**WORK ORDER:**
Compute how many lines in the entries below include the string "other". Only the number is wanted.

**EXERCISE DATA:**
Calculated properties

formula  symmetry  case  theory  remark  result  measured
CaSrZr2O6  P4/mmm  -  DFT (LDA)  -  formation enthalpy -3.68 eV atom⁻¹  -
potassium aluminum tetrafluoride (KAlF4)  I-4m2  -  PET-MAD-S 1.6 (machine-learned potential)  -  Voigt–Reuss–Hill shear modulus 11.14 GPa; Hill-averaged Young's modulus 29.32 GPa; second-order elastic constant C11 49.27 GPa; second-order elastic constant C12 25.66 GPa; second-order elastic constant C13 15.15 GPa; second-order elastic constant C33 35.85 GPa  -
Mo2S3Te  Pmn21  -  r2SCAN+rVV10  -  calculated energy band gap 0.31 eV  -
WMo3Te8  Imm2  +3% biaxial strain in the (010) plane, other dimensions held  rev-vdW-DF2  doubtful  elastic strain energy 20.61 meV per atom  -
M'-yttrium orthotantalate  P2/c  -  DFT-PBE  -  formation enthalpy -3.29 eV atom⁻¹  formation enthalpy = -2067 kJ/mol, or -3.571 eV/atom (M' monoclinic, powder, 298 K, oxide melt solution calorimetry with literature oxide enthalpies)
Sr2ZrSnO6  I4/m  -  DFT (LDA)  -  effective mass of electrons 0.51 m₀  -
In3GaP4  R3m  +3% uniaxial strain along [0001]  DFT (LDA)  -  calculated lowest direct band-gap energy E_dir 0.334 eV  In0.75Ga0.25P (P63mc): band gap = 1.6 eV (nanostructure, 10 K, photoluminescence assigned to band-to-band emission)
Mg2In2O5  P6_3/mmc  -  DFT-PBE  -  lowest zone-center optical phonon frequency (negative if imaginary) 37.97 1/cm; average high-frequency dielectric constant 4.062; directionally averaged long-wavelength refractive index 2.015  -
HgZnSTe  R3m  -  MACE-MPA-0 (machine-learned potential)  -  lowest zone-center optical phonon frequency (negative if imaginary) 34.91 1/cm  -
Ge3Si3N8  Imm2  +3% biaxial strain in the (001) plane  DFT (LDA)  -  maximum first-shell bond length around germanium 2.010 Å; relative change in the (001) interplanar spacing -2.285 %  -
Ga4Te2SeS  -  sheet, +2% uniaxial strain along a shortest lattice vector, other dimensions held  HSE06@PBE  -  calculated energy band gap 2.08 eV  -
tetragonal barium titanium oxide  -  +3.6% shear strain between [110] and [001]  rigid-ion Morse (force field)  doubtful  elastic strain energy 6.780 meV per atom; shearing stress (τ) 4.703 GPa  -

**RESULT OF THIS TASK:**
2